I have experimented with machine learning across various platforms, and the choice largely hinges on specific requirements. Factors such as the need for AutoML or a feature store come into play. Personally, my primary criterion is access to cost-effective yet powerful GPUs. The decision then revolves around whether to opt for a managed ML platform like AWS Sagemaker or GCP Vertex AI.

A simple comparison of prices for a 16GB T4 NVIDIA GPU machine (ml.g4dn.xlarge) on Sagemaker ($0.7364/hour) versus EC2 ($0.526/hour) underscored that a managed service was unnecessary for my needs.
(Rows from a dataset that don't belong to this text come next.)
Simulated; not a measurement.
{"formula": "CrRh2", "space_group": "P6_3/mmc", "property": "orbital make-up of the electronic states", "method": {"name": "r²SCAN, with Löwdin's projections of the states", "program": "our DFT code", "known_error": "In our tests on 61 crystals, our DFT code and VASP agreed within 0.05 eV on a centre and 1 point on a share nine times in ten, but another choice of orbitals often changes a share by 10 to 60% of itself, and typically moves a centre by 0.1 eV, or by 0.3 for an early metal's d and 0.7 for a metal's p."}, "notes": ["Our DFT code projects the states on free atoms' orbitals, made orthogonal by Löwdin's method, and our own script averages over energy, so counts and shares are approximate.", "A shell's centre is the mean energy of the middle 80% of its filled states, over all its element's atoms, and its marks are the means around their 10% and 90% points. Its count includes its share of the bonds, so a formally empty shell has one too.", "Energies are from the Fermi level, and states are counted down to −12 eV, or −17 for Cr 3d. A shell may have gaps between its marks, so its centre is a mean and needn't be a level. Weight in a distant band can pull a mark far out, and the centre too.", "Densities of states are of both spins, and are converged to about 5%, except beside narrow peaks and in dips. Those at the Fermi level are averaged over about 0.1 eV, so beside a steep edge they take in its tail.", "The rest of the states lies in shells that aren't named, such as most elements' outer s, or in no orbital, as between the atoms. Most metals' empty p shells aren't projected on, so their neighbours' counts and shares take in part of that weight.", "The remaining notes are on the crystal's structure and ground state.", "r²SCAN puts the magnetic metals Cr, Fe and Co too low in energy beside many of their compounds, so one that has been made can seem unstable, most of all where that element is among its competing phases.", "r²SCAN can give a metal moments that are too large, or that the real one lacks, and can choose the wrong order."], "caution": "The crystal's structure or ground state is in some doubt; see the notes after the results.", "structure": {"cell": {"a": 2.697, "c": 12.861}, "sites": [["Cr", "2b", 0, 0, 0.25], ["Rh", "4f", "1/3", "2/3", 0.0912]], "relaxed_in": "r²SCAN", "starting_structure": "a calculated one from the Alexandria database"}, "values": {"filled_shells": {"Cr 3d": {"electrons_per_atom": 4.9, "centre_eV": -2.38, "lower_mark_eV": -4.7, "upper_mark_eV": -0.7}, "Rh 4d": {"electrons_per_atom": 8.2, "centre_eV": -2.99, "lower_mark_eV": -5.2, "upper_mark_eV": -0.8}}, "states_at_the_fermi_level_per_eV_per_atom": 0.73, "mean_states_per_eV_per_atom_in_ranges_from_the_fermi_level": {"−1.5 to 0 eV": 1.25, "−0.3 to 0 eV": 0.81, "0 to 0.3 eV": 0.79, "0 to 1.5 eV": 0.94}, "shares_at_the_fermi_level_percent": {"Rh 4d": 66, "Cr 3d": 26, "the rest": 8}, "states_at_the_fermi_level_per_eV_per_atom_of_its_element": {"Cr 3d": 0.58, "Rh 4d": 0.72}}, "ground_state": {"method": "r²SCAN", "program": "our DFT code", "energy_above_hull_meV_per_atom": 66, "magnetic_order": "antiferromagnetic"}, "notes_on_the_results": {"notes": ["Within 1.5 eV of the Fermi level the density of states, per eV and atom and averaged over about 0.1 eV, is highest (1.94) at −1.45 eV. Within 1.5 eV of the Fermi level it is lowest (0.73) at the Fermi level.", "The remaining notes are on the crystal's structure and ground state.", "Another structure of this formula, one from Alexandria in space group Pnma, lies 14 meV per atom below the crystal.", "In its magnetic order, a distortion strains the crystal by up to 0.6% and shifts atoms by up to 0.02 Å, which is averaged out in the structure that is given."]}, "run_times": {"this_property": ["Our DFT code, r²SCAN single point with density of states (12 atoms, 312 k-points, 1,680-point k-mesh for the density of states, spin-polarised): 48 s on 16 vCPUs (AMD EPYC)."]}}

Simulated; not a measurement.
{"formula": "FeRhPtCu", "space_group": "F-43m", "property": "magnetocrystalline anisotropy and orbital moments", "method": {"name": "r²SCAN with spin–orbit coupling, by second variation with a local stand-in for r²SCAN's exchange–correlation kernel in the spins' response", "program": "dft", "known_error": "We haven't tested its orbital moments against measurements."}, "notes": ["Orbital moments are means over a site's atoms, within atomic spheres, in second variation, and positive where parallel to the atom's spin.", "The finest k-mesh has 729 points, with 43 empty bands and a smearing of 0.1 eV.", "The remaining notes are on the crystal's structure and ground state.", "r²SCAN puts the magnetic metals Cr, Fe and Co too low in energy beside many of their compounds, so one that has been made can seem unstable, most of all where that element is among its competing phases.", "The magnetic orders were compared without spin–orbit coupling, which is strong on Rh, and can change which is lowest.", "r²SCAN can give a metal moments that are too large, or that the real one lacks, and can choose the wrong order."], "structure": {"cell": {"a": 5.971}, "sites": [["Fe", "4a", 0, 0, 0], ["Rh", "4c", 0.25, 0.25, 0.25], ["Pt", "4d", 0.75, 0.75, 0.75], ["Cu", "4b", 0.5, 0.5, 0.5]], "relaxed_in": "r²SCAN", "starting_structure": "a calculated one from the Alexandria database"}, "values": {"anisotropy_constant_MJ_per_m3": null, "spin_magnetisation_T": 0.97, "orbital_moments_μB": {"spins along a": {"Fe": 0.055, "Rh": 0.005, "Pt": 0.079}}}, "ground_state": {"method": "r²SCAN", "program": "dft", "energy_above_hull_meV_per_atom": 8, "magnetic_order": "ferromagnetic"}, "notes_on_the_results": {"notes": ["Spin–orbit coupling is added to the collinear state by second variation. In r²SCAN the spin moments within atomic spheres are Fe 3.40, Rh 0.80, Pt 0.41 μB.", "The crystal and its order are cubic, so to second order in the coupling no direction is favoured. The fourth-order constant that is left isn't calculated. In a metal it is usually some hundredths of a MJ/m³, but can be much more where an atom has a large orbital moment."]}, "run_times": {"this_property": ["r²SCAN single point with force-theorem magnetic anisotropy (4 atoms, 9×9×9 k-mesh, spin-polarised): 33 s on 4 vCPUs (AMD EPYC)."]}}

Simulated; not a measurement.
{"formula": "SnTe2", "space_group": "I-42d", "property": "band gap under pressure", "method": {"name": "r²SCAN+rVV10, from cells of slightly less and more volume with the shape and atoms relaxed, at 0 K", "program": "dft", "known_error": "In our tests of r²SCAN on nine mostly stiff crystals without moments, the gap's dE/d ln V was on average 1.0 eV from the measured one and its dE/dP 7 meV per GPa, though a soft crystal's error per GPa can be many times that."}, "notes": ["The slopes leave out spin–orbit coupling, which can change them.", "The remaining notes are on the crystal's structure and ground state.", "Without spin–orbit coupling, a narrow gap in r²SCAN+rVV10 of a compound of Sb, Te, Hg or Tl can be too wide as well as too narrow.", "With spin–orbit coupling a gap in r²SCAN+rVV10 is usually too narrow, so it needn't be nearer the real one than the gap without."], "structure": {"cell": {"a": 6.184, "c": 11.783}, "sites": [["Sn", "4a", 0, 0, 0], ["Te", "8d", 0.2852, 0.25, 0.125]], "relaxed_in": "r²SCAN+rVV10", "starting_structure": "a calculated one from the Open Quantum Materials Database"}, "values": {"gap_slope_with_pressure_meV_per_GPa": -286, "gap_slope_with_log_volume_eV": 4.84, "least_direct_gap_slope_with_log_volume_eV": 6.13, "hydrostatic_bulk_modulus_GPa": 16.9}, "ground_state": {"method": "r²SCAN+rVV10", "program": "dft", "energy_above_hull_meV_per_atom": 64, "band_gap_eV": 0.58, "band_gap_with_spin_orbit_eV": 0.4, "magnetic_order": "none"}, "notes_on_the_results": {"notes": ["With 2% less and more volume (steps of 0.02 in ln V), and the shape and atoms relaxed, the pressure changes by +0.36 and −0.31 GPa, which is a bulk modulus of 16.9 GPa. Each 1% of volume changes a by 0.53% and c by −0.05%.", "The r²SCAN+rVV10 gap changes by −98 meV when squeezed and by +96 meV when stretched, so dE/d ln V is 4.84 eV and dE/dP is −286.3 meV per GPa.", "The least direct gap changes by −124 meV when squeezed and by +121 meV when stretched, so its dE/d ln V is 6.13 eV and its dE/dP is −362.9 meV per GPa.", "The remaining notes are on the crystal's structure and ground state.", "Another structure of this formula, one built by analogy with a form of SnS₂, in space group P6_3mc, lies 21 meV per atom below the crystal."]}, "run_times": {"this_property": ["r²SCAN+rVV10 relaxation in a fixed cell, 7 runs (6 atoms, 200 k-points): from 6 s (1 step) to 13 s (3 steps) on 16 vCPUs, summing to 60 s.", "r²SCAN+rVV10 single point with band energies, 3 runs (6 atoms, 5×5×5 k-mesh): from 21 s to 22 s (both of those: bands at 32 k-points) on 4 vCPUs (Intel Xeon), summing to 65 s.", "Together these used 20 vCPU-minutes."]}}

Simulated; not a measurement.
{"formula": "V2Ni", "space_group": "Fmmm", "property": "magnetic ground state among collinear orders", "method": {"name": "r²SCAN", "program": "dft", "known_error": "On metals of V to Ni other than oxides and halides in our tests, it told rightly whether a magnet has a net moment or is an antiferromagnet in 82 of 96, made strong magnets' net moments 14% too large on average, and gave moments to 13 of 22 that have no magnetic order. Its competing phases and elements may have used any of our builds. Put on one zero, their energies agreed within 0.13 meV per atom in nine of ten, but about one magnetic run in fifty ended in another state."}, "values": {"magnetic_order": "none", "kind_of_order_is_decided_in_this_method": true, "net_moment_μB_per_formula_unit": 0.0}, "structure": {"cell": {"a": 3.236, "b": 3.838, "c": 11.72}, "sites": [["V", "8i", 0, 0, 0.3386], ["Ni", "4a", 0, 0, 0]], "relaxed_in": "r²SCAN", "starting_structure": "a calculated one from the Alexandria database"}, "ground_state": {"method": "r²SCAN", "program": "dft", "energy_above_hull_meV_per_atom": 46}, "notes_on_the_results": {"notes": ["No lower state came from starting with parallel or opposed spins."]}}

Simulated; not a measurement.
{"formula": "Cs2HgSeBr6", "space_group": "I4/mmm", "property": "effective masses", "method": {"name": "r²SCAN+rVV10 without spin–orbit coupling or phonons, as the bare bands' conductivity masses, averaged over each edge's carriers at 300 K", "program": "The DFT code and BoltzTraP2 26.3.1", "known_error": "In our tests against HSE06 with spin–orbit coupling, r²SCAN's mean masses were 8% off for the electrons of 12 semiconductors and 13% off for the holes of nine, which were mostly too light."}, "notes": ["A carrier's mass is the harmonic mean over directions.", "The distance to the next band is the least at one k-point, among the states within 0.1 eV of the edge.", "Coordinates of k are in the reciprocal axes of the conventional cell.", "The remaining notes are on the crystal's structure and ground state.", "The gap of a halide in r²SCAN+rVV10 is typically 25 to 35% too narrow, by our tests."], "values": {"electron_mass_mₑ": 0.37, "electron_masses_by_direction_mₑ": {"in the ab plane": 0.91, "along c": 0.17}, "electron_density_of_states_mass_mₑ": 1.3, "effective_density_of_conduction_states_at_300_K_per_cm3": 3.9e+19, "conduction_bottom_at": "near k = (0.46, 0, 0)", "distance_to_the_next_conduction_band_eV": 0.74, "hole_mass_mₑ": 0.81, "hole_masses_by_direction_mₑ": {"in the ab plane": 5.9, "along c": 0.3}, "hole_density_of_states_mass_mₑ": 3.6, "effective_density_of_valence_states_at_300_K_per_cm3": 1.7e+20, "valence_top_at": "zone-boundary point k = (0, 0, 1)", "distance_to_the_next_valence_band_eV": 0.89}, "structure": {"cell": {"a": 7.908, "c": 11.422}, "sites": [["Cs", "4d", 0, 0.5, 0.25], ["Hg", "2a", 0, 0, 0], ["Se", "2b", 0, 0, 0.5], ["Br", "4e", 0, 0, 0.2186], ["Br", "8h", 0.269, 0.269, 0]], "relaxed_in": "r²SCAN+rVV10", "starting_structure": "a calculated one from the Alexandria database"}, "ground_state": {"method": "r²SCAN+rVV10", "program": "dft", "energy_above_hull_meV_per_atom": 41, "magnetic_order": "none"}, "run_times": {"this_property": ["r²SCAN+rVV10 single point with band energies, 2 runs (10 atoms, 3×3×3 k-mesh): 7 s (bands at 2 k-points) and 10 s (bands at 22 k-points) on 4 vCPUs (Intel Xeon).", "r²SCAN+rVV10 single point with band energies, 5 runs (10 atoms, 3×3×3 k-mesh): from 8 s (bands at 256 k-points) to 19 s (bands at 320 k-points) on 16 vCPUs (Intel Xeon), summing to 73 s.", "BoltzTraP2, band interpolation and Boltzmann transport (10 atoms, 3 bands, 615 irreducible k-points): 9 s on 4 vCPUs (Intel Xeon).", "Together these used 21 vCPU-minutes."]}}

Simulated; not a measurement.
{"formula": "Y2FeGa3", "space_group": "P6_3/mmc", "property": "magnetic ground state among collinear orders", "method": {"name": "r²SCAN", "program": "dft", "known_error": "On metals of V to Ni other than oxides and halides in our tests, it told rightly whether a magnet has a net moment or is an antiferromagnet in 82 of 96, made strong magnets' net moments 14% too large on average, and gave moments to 13 of 22 that have no magnetic order. Its competing phases and elements may have used any of our builds. Put on one zero, their energies agreed within 0.13 meV per atom in nine of ten, but about one magnetic run in fifty ended in another state."}, "notes": ["The moments are spins alone, and a site's is that within a sphere whose radius is about 0.4 of its atom's shortest bond.", "r²SCAN puts the magnetic metals Cr, Fe and Co too low in energy beside many of their compounds, so one that has been made can seem unstable, most of all where that element is among its competing phases.", "Plain r²SCAN's moments in the antiferromagnetic metals that we tested were about right where the measured ones are large, but 1 to 2 μB too high where those are about 2 μB or less. Plain r²SCAN also gives moments, small or large, to many metals that have no magnetic order."], "caution": "Some of these results are doubtful; see the notes after them.", "values": {"magnetic_order": "antiferromagnetic", "kind_of_order_is_decided_in_this_method": true, "net_moment_μB_per_formula_unit": 0.0, "site_moments_μB": {"Y": [0.04, -0.04], "Fe": [2.79, -2.79]}, "list_of_orders": [{"order": "the ground state's order (spins opposed in all of the Fe–Fe pairs at 4.27 Å and 2/3 at 5.51 Å)", "energy_meV_per_magnetic_atom": -70}, {"order": "spins opposed in half of the Fe–Fe pairs at 4.27 Å and none at 5.51 Å", "energy_meV_per_magnetic_atom": -34}, {"order": "spins opposed in half of the Fe–Fe pairs at 4.27 Å and 2/3 at 5.51 Å", "energy_meV_per_magnetic_atom": -34}, {"order": "spins opposed in all of the Fe–Fe pairs at 4.27 Å and none at 5.51 Å", "energy_meV_per_magnetic_atom": -29}, {"order": "parallel spins", "energy_meV_per_magnetic_atom": 0}]}, "structure": {"cell": {"a": 5.516, "c": 8.534}, "sites": [["Y", "4f", "1/3", "2/3", 0.0582], ["Fe", "2a", 0, 0, 0], ["Ga", "6h", 0.835, 0.67, 0.25]], "relaxed_in": "r²SCAN", "starting_structure": "a calculated one from the Alexandria database"}, "ground_state": {"method": "r²SCAN", "program": "dft", "energy_above_hull_meV_per_atom": 134}, "notes_on_the_results": {"notes": ["By their coarse meshes of k-points, the list's energies can be several meV off.", "Spins are opposed in all of the Fe–Fe pairs at 4.27 Å and in 2/3 at 5.52 Å. The spins form alternating (102) layers, 3.2 Å apart.", "This is the lowest state found from seven collinear starts. The list's distances and energies, per Fe, are from rougher runs with fewer k-points, on the structure relaxed from parallel spins. With the two compared states relaxed and with the full k-points, this state lies 71 meV per Fe below parallel spins. The list leaves out further states, from −23 up.", "By our own fit to the orders' energies, the couplings compete. So a non-collinear order, which this search leaves out, is likely to be lower."]}}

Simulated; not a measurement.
{"formula": "Sr2LuReO6", "space_group": "P2_1/c", "property": "altermagnetism and spin splitting", "method": {"name": "r²SCAN", "program": "dft", "known_error": "Its classing of a given order agreed with a second analysis for all 137 antiferromagnets in our tests, so it is as sure as the calculated order and structure."}, "notes": ["These values belong to the calculated collinear order, which may well not be the real one, and another order would have others.", "In the calculated order, spins are opposed in half of the Re–Re pairs at 5.75 Å and in half at 5.78 Å. The real crystal's pattern can be another.", "The values leave out spin–orbit coupling.", "The remaining notes are on the crystal's structure and ground state.", "The magnetic orders were compared without spin–orbit coupling, which is strong on Re, and can change which is lowest.", "r²SCAN can choose the wrong magnetic order, or give one to a crystal that really has none."], "caution": "The crystal's structure or ground state is in some doubt; see the notes after the results.", "structure": {"cell": {"a": 5.777, "b": 5.787, "c": 9.947, "beta": 125.63}, "sites": [["Sr", "4e", 0.2572, 0.0268, 0.7496], ["Lu", "2a", 0, 0, 0], ["Re", "2d", 0.5, 0, 0.5], ["O", "4e", 0.1975, 0.013, 0.2648], ["O", "4e", 0.2691, 0.7117, 0.0381], ["O", "4e", 0.3304, 0.2359, 0.0362]], "relaxed_in": "r²SCAN", "starting_structure": "a calculated one from the Open Quantum Materials Database"}, "values": {"is_altermagnet": false, "largest_spin_moment_within_a_sphere_μB": 0.87, "best_other_order_less_best_altermagnet_meV_per_magnetic_atom": -44}, "ground_state": {"method": "r²SCAN", "program": "dft", "energy_above_hull_meV_per_atom": 4, "magnetic_order": "antiferromagnetic"}, "notes_on_the_results": {"notes": ["It isn't an altermagnet, since a translation takes one spin's atoms to the other's, which makes the two spins' bands the same at every k-point. Of the orders that were searched, the best altermagnet lies 44 meV per Re higher. That compares the best order of each sort on the structure and k-points of the search's rougher runs, and so leaves out what each gains by relaxing.", "The remaining notes are on the crystal's structure and ground state.", "The ground state's band edges weren't searched for again with spin–orbit coupling, so its gap with that may be too wide.", "Without a U, the gap in r²SCAN of a compound with moments on an open d shell can be several times too narrow."]}}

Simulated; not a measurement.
{"formula": "Ca2VO3(AsO4)", "space_group": "Cm", "property": "refractive index and optical absorption", "method": {"name": "r²SCAN by independent particles, moved to HSE06's gap, without excitons, local fields, phonons or spin–orbit coupling", "program": "dft", "known_error": "In our tests on 54 crystals with direct gaps over 1.2 eV, it missed the refractive index measured below the gap by 3% on average, while Abbe numbers were about a quarter too high, and absorption near the edge was often only half the measured."}, "notes": ["The onsets share the error of HSE06's gap. In our tests on 35 oxides of early transition metals to which it gave over 4 eV, HSE06's gap was always wider than the measured one, mostly an edge of absorption, by 1.0 eV on average.", "The remaining notes are on the crystal's structure and ground state.", "In our tests on thirteen oxides of pentavalent V, the gap in r²SCAN was from 13% narrower than the measured one to 30% wider, and more often wider."], "caution": "Some of these results are doubtful; see the notes after them.", "structure": {"cell": {"a": 7.16, "b": 9.282, "c": 4.926, "beta": 101.98}, "sites": [["Ca", "4b", 0, 0.1941, 0], ["V", "2a", 0.281, 0, 0.5876], ["As", "2a", 0.731, 0, 0.408], ["O", "2a", 0.1169, 0, 0.2874], ["O", "2a", 0.5083, 0, 0.4936], ["O", "2a", 0.8846, 0, 0.713], ["O", "4b", 0.2392, 0.3496, 0.2229], ["O", "4b", 0.2633, 0.1491, 0.777]], "relaxed_in": "r²SCAN", "starting_structure": "a calculated one from the Open Quantum Materials Database"}, "values": {"refractive_index_at_long_wavelengths": 1.8, "electronic_permittivity": 3.23, "refractive_index_at_589_nm": 1.83, "refractive_index_at_589_nm_by_polarisation": {"at 20° from a": 1.79, "along b": 1.85, "at 32° from c": 1.85}, "birefringence_at_long_wavelengths": 0.057, "birefringence_at_589_nm": 0.06, "abbe_number": 33, "onset_of_direct_absorption_at_1_per_μm_eV": 5.4, "onset_above_band_gap_eV": 0.12, "onset_of_direct_absorption_at_10_per_μm_eV": 5.47, "direct_absorption_at_589_nm_per_μm": 0, "efficiency_of_an_ideal_solar_cell_0.5_μm_thick_by_direct_absorption_percent": 0.0}, "ground_state": {"method": "r²SCAN", "program": "dft", "energy_above_hull_meV_per_atom": 0, "magnetic_order": "none"}, "notes_on_the_results": {"notes": ["Every transition is moved up by 1.31 eV, which makes the least direct gap 5.38 eV, as in HSE06. The band gap in HSE06 is 5.28 eV, and without phonons nothing is absorbed between the two.", "The transition across r²SCAN's least direct gap, at Γ, is weak: its Kane energy 2|p|²/m is 0.01 eV, as a mean over polarisations. The first transition at that point whose mean Kane energy is 1 eV or more lies 2.05 eV higher. But absorption is strong just above that gap, so the transition across the least direct gap doesn't describe the edge.", "The polarisations' onsets lie close together: their spread, from where one reaches 1 per μm to where all do, is 0.04 eV.", "Up to 12 eV, the mean ε₂, smoothed, has 6 peaks, of which the lowest in energy and the most prominent are 3.9 at 5.7 eV, 3.8 at 7.4 eV, 3.7 at 9.2 eV and 4.3 at 11.1 eV."]}, "run_times": {"this_property": ["HSE06 single point with band energies (11 atoms, 36 k-points, bands at 8 k-points): 23 s on 16 vCPUs (AMD EPYC).", "r²SCAN single point with independent-particle optics, 2 runs (11 atoms, 120 k-points): 22 s (1 k-point for the optics, 35 empty bands) and 3.0 min (50 empty bands) on 4 vCPUs (AMD EPYC).", "Together these used 20 vCPU-minutes."]}}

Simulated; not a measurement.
{"formula": "NbRu6Al5", "space_group": "Cmmm", "property": "electric field gradients and quadrupole couplings", "method": {"name": "r²SCAN", "program": "dft", "known_error": "In our tests on 74 crystals, 83 quadrupole couplings of various elements lay typically 10% from the measured ones, and within 25% four times in five, though small ones can be far off."}, "notes": ["The gradients are for atoms at rest. Vzz is the tensor's principal value of largest size. A coupling is the size of eQVzz/h, for the isotope's tabulated quadrupole moment Q (Stone, IAEA, INDC(NDS)-0833, 2021). A site's number counts its element's sites in the structure's order."], "caution": "Some of these results are doubtful; see the notes after them.", "values": {"sites": {"Nb": {"Vzz_1e21_V_per_m2": 0.27, "asymmetry": 0.88, "isotope": "93Nb", "quadrupole_coupling_size_MHz": 2.08, "highest_NQR_line_MHz": 0.324}, "Ru1": {"Vzz_1e21_V_per_m2": 1.99, "asymmetry": 0.18, "isotope": "101Ru", "quadrupole_coupling_size_MHz": 22.1, "highest_NQR_line_MHz": 6.58}, "Ru2": {"Vzz_1e21_V_per_m2": 1.33, "asymmetry": 0.91, "isotope": "101Ru", "quadrupole_coupling_size_MHz": 14.8, "highest_NQR_line_MHz": 3.96}, "Al1": {"Vzz_1e21_V_per_m2": -0.62, "asymmetry": 0.22, "Vzz_axis": "along c", "isotope": "27Al", "quadrupole_coupling_size_MHz": 2.2, "highest_NQR_line_MHz": 0.654}, "Al2": {"Vzz_1e21_V_per_m2": 0.3, "asymmetry": 0.45, "Vzz_axis": "along c", "isotope": "27Al", "quadrupole_coupling_size_MHz": 1.07, "highest_NQR_line_MHz": 0.308}, "Al3": {"Vzz_1e21_V_per_m2": -0.16, "asymmetry": 0.18, "Vzz_axis": "along b", "isotope": "27Al", "quadrupole_coupling_size_MHz": 0.555, "highest_NQR_line_MHz": 0.165}}}, "structure": {"cell": {"a": 4.268, "b": 12.743, "c": 6.047}, "sites": [["Nb", "2a", 0, 0, 0], ["Ru", "4l", 0, 0.5, 0.2563], ["Ru", "8n", 0, 0.169, 0.2526], ["Al", "2d", 0, 0, 0.5], ["Al", "4i", 0, 0.3334, 0], ["Al", "4j", 0, 0.3344, 0.5]], "relaxed_in": "r²SCAN", "starting_structure": "a guess, made by putting other elements into a known structure and scaling its cell"}, "ground_state": {"method": "r²SCAN", "program": "dft", "energy_above_hull_meV_per_atom": 0, "magnetic_order": "none"}, "notes_on_the_results": {"notes": ["By Löwdin's projections, Al1's p orbital along the axis of Vzz holds 0.77 electrons, and the two across it 0.71 each on average; Al2's p orbital along the axis of Vzz holds 0.71 electrons, and the two across it 0.74 each on average; Al3's p orbital along the axis of Vzz holds 0.73 electrons, and the two across it 0.72 each on average. These counts move charge from anions to cations, so they compare only between sites with like neighbours, and to about 0.03 electron. In our tests an imbalance of under 0.2 electron followed the gradient poorly.", "At Nb, Ru1 and Ru2, a coarser mesh of k-points may change the gradient by up to a quarter, or by 0.04 × 10²¹ V/m² where it is small.", "Where the asymmetry is near 1, Vzz's sign and axis say little."]}, "run_times": {"this_property": ["r²SCAN single point with electric field gradients (12 atoms, 1,152 k-points): 11 s on 16 vCPUs (AMD EPYC).", "r²SCAN single point with electric field gradients (12 atoms, 540 k-points): 17 s on 4 vCPUs (AMD EPYC).", "r²SCAN single point (12 atoms, 540 k-points): 33 s on 4 vCPUs (Intel Xeon).", "Together these used 6.3 vCPU-minutes."]}}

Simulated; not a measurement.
{"formula": "CaYCuTeS2", "space_group": "Cmcm", "property": "band gap under pressure", "method": {"name": "r²SCAN, from cells of slightly less and more volume with the shape and atoms relaxed, at 0 K", "program": "dft", "known_error": "In our tests of r²SCAN on nine mostly stiff crystals without moments, the gap's dE/d ln V was on average 1.0 eV from the measured one and its dE/dP 7 meV per GPa, though a soft crystal's error per GPa can be many times that."}, "notes": ["The slopes leave out spin–orbit coupling, which can change them.", "The remaining notes are on the crystal's structure and ground state.", "r²SCAN puts Cu's and Ag's filled d levels too high, so such a compound's gap is typically 0.6 to 1.1 eV too narrow, and can close."], "caution": "Some of these results are doubtful; see the notes after them.", "structure": {"cell": {"a": 3.942, "b": 13.579, "c": 10.979}, "sites": [["Ca", "4c", 0, 0.2062, 0.25], ["Y", "4a", 0, 0, 0], ["Cu", "4c", 0, 0.5173, 0.25], ["Te", "4c", 0, 0.8916, 0.25], ["S", "8f", 0, 0.3774, 0.5851]], "relaxed_in": "r²SCAN", "starting_structure": "a calculated one from the Open Quantum Materials Database"}, "values": {"gap_slope_with_pressure_meV_per_GPa": 17.6, "gap_slope_with_log_volume_eV": -0.77, "least_direct_gap_slope_with_log_volume_eV": -0.77, "hydrostatic_bulk_modulus_GPa": 44.0}, "ground_state": {"method": "r²SCAN", "program": "dft", "energy_above_hull_meV_per_atom": 65, "band_gap_eV": 0.82, "band_gap_with_spin_orbit_eV": 0.78, "magnetic_order": "none"}, "notes_on_the_results": {"notes": ["With 2% less and more volume (steps of 0.02 in ln V), and the shape and atoms relaxed, the pressure changes by +0.92 and −0.84 GPa, which is a bulk modulus of 44.0 GPa. Each 1% of volume changes a by 0.20%, b by 0.44% and c by 0.35%.", "The r²SCAN gap changes by +15 meV when squeezed and by −16 meV when stretched, so dE/d ln V is −0.77 eV and dE/dP is 17.6 meV per GPa.", "The gap stays direct, so the least direct gap has nearly the same slope.", "Its elastic constants didn't settle whether the structure is mechanically stable, and these results are for it with its symmetry kept.", "A slope of under 1 eV in the volume is within the method's error, so even its sign is unsure."]}, "run_times": {"this_property": ["r²SCAN relaxation in a fixed cell, 6 runs (12 atoms, 144 k-points): from 7 s (1 step) to 28 s (5 steps) on 16 vCPUs, summing to 1.9 min.", "r²SCAN single point with band energies, 3 runs (12 atoms, 96 k-points, bands at 31 k-points): 26 s each on 4 vCPUs (Intel Xeon), summing to 78 s.", "Together these used 36 vCPU-minutes."]}}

Sagemaker boasts fancy features like automl, data wrangling and others, while on-demand EC2 instances are swift to boot up, resulting in an overall development experience. The only remaining consideration was package management on the bare metal machine, for which Lambdastack + Anaconda emerged as the ideal solution. This combination can be installed on any Linux machine, automatically managing all required machine learning and deep learning packages. Lambda stack has also addressed the challenge of accessing GPUs inside a docker container, making it my exclusive software stack for machine learning.

Additionally, Lambda Labs provides more cost-effective GPU machines compared to AWS, making it my preferred choice unless I have free credits on AWS. While EC2 machines are occasionally used for inferences, their utilization is limited to when heavy GPU usage is not required. A 24GB A10 NVIDIA GPU instance (g5.8xlarge) costs $2.448/hour on AWS, whereas a similar machine on Lambda Labs is priced at only $0.75/hour. Lambda Labs stands out as one of the few platforms offering H100s and H200s, showcasing their commitment to keeping up with the latest technologies.

In the realm of experiment tracking, Mlflow excels in basic tracking, complemented by several MLOps features. However, Weights and Biases caters specifically to deep learning experiments, offering advanced research features. W&B elevates experiment tracking and note-taking, providing insightful data on CPU and GPU usage. This feature is particularly valuable in reinforcement learning, where understanding resource utilization during simulation is crucial. W&B seamlessly integrates with frameworks like stable-baselines3.

Nonetheless, I prefer the registry and serving capabilities offered by Mlflow. You have the option to either host Mlflow yourself or leverage the pre-hosted version in your Databricks deployment, enabling you to track external experiments and register models seamlessly.